Is Google Making Us Stupid?

by Laurie McAndish King on March 8, 2010

Nicholas Carr’s article, “Is Google Making Us Stupid?,” in the Atlantic discusses the effect “reading” snippets of information on the Internet has on our brains. In the spirit of snippets, here are some quotations from the article:

  • Over the past few years I’ve had an uncomfortable sense that someone, or something, has been tinkering with my brain, remapping the neural circuitry, reprogramming the memory.
  • And what the Net seems to be doing is chipping away my capacity for concentration and contemplation. My mind now expects to take in information the way the Net distributes it: in a swiftly moving stream of particles. Once I was a scuba diver in the sea of words. Now I zip along the surface like a guy on a Jet Ski.

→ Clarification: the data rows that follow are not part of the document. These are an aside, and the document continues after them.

L12 FePt3 in Pm-3m was studied in DFT (PBEsol) (remark: not the ground state), where its stiffness matrix element C44 equals 121.7 GPa, its largest atomic spin magnetic moment equals 3.191 μB, its Poisson's ratio from the Hill-averaged bulk and shear moduli equals 0.329, its longitudinal sound speed in the polycrystalline material equals 4.599 km/s, its speed of sound (shear waves, polycrystal) equals 2.320 km/s and its θD from elastic constants equals 318.7 K. Experiment gives it an ordered moment of 3.3 μB (for Fe, neutron diffraction).

Within DFT (PBE), intermetallic RuAl2 in I4/mmm ((001) biaxial strain, ε = -0.5%) is found to have a strain energy Es of 0.719 meV per atom and a mean in-plane stress (negative in compression) of -1.599 GPa.

Within PBE+D3(BJ), Hf4S5Te3 in Pm (+1.5% uniaxial strain along [010]) is found to have an average volume per atom of 25 Å³/atom.

ordered Mg0.5Zn0.5O in Ima2 (uniaxially strained by +2.25% along [010]) was studied in revPBE+D3(BJ), where its computed VBM–CBM gap equals 2.0 eV. When Mg0.5Zn0.5O (alloy) is measured, the band gap is 4.5 eV (film).

Cd2 Hg1 S1 Te2 in Imm2 (uniaxially strained by -1.6% along [001]) was studied in hybrid DFT (HSE06), where its computed VBM–CBM gap equals 0.7 eV.

the barium tin niobium oxide BaSnNb2O6 in P4/mmm was studied in SevenNet-0 (machine-learned potential), where its average volume per atom equals 14 Å³/atom.

intermetallic Ti4NiCu3Al4 in Pm ((001) biaxial strain, ε = -1.5%) was studied in PET-OMat-S (machine-learned potential), where its strain energy Es equals 5.387 meV per atom and its mean in-plane stress (negative in compression) equals -4.090 GPa.

Within GW (G₀W₀@PBEsol), half-Heusler TiNiGe is found to have a computed VBM–CBM gap of 0.9 eV.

  • It is clear that users are not reading online in the traditional sense; indeed there are signs that new forms of “reading” are emerging as users “power browse” horizontally through titles, contents pages and abstracts going for quick wins.
  • “The brain,” according to Olds, “has the ability to reprogram itself on the fly, altering the way it functions.”

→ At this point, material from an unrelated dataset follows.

CaIn in Pm-3m, r2SCAN structure
functional: PBEsol + Boltzmann transport with a constant mean free path
remark: the same calculation in r2SCAN missed its lab check; the lattice has imaginary phonons at 295 K in one or more functionals; the mean Hall coefficient's sign depends on the scattering that is assumed
ordinary Hall effect (OHE) coefficient at 295 K (weak field, negative for electrons): 0.755 ×10⁻¹⁰ m³/C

  • “You are right,” Nietzsche replied, “our writing equipment takes part in the forming of our thoughts.”
  • We can expect as well that the circuits woven by our use of the Net will be different from those woven by our reading of books and other printed works.
  • … we risk turning into “‘pancake people’—spread wide and thin as we connect with that vast network of information accessed by the mere touch of a button.”
  • That’s the essence of Kubrick’s dark prophecy: as we come to rely on computers to mediate our understanding of the world, it is our own intelligence that flattens into artificial intelligence.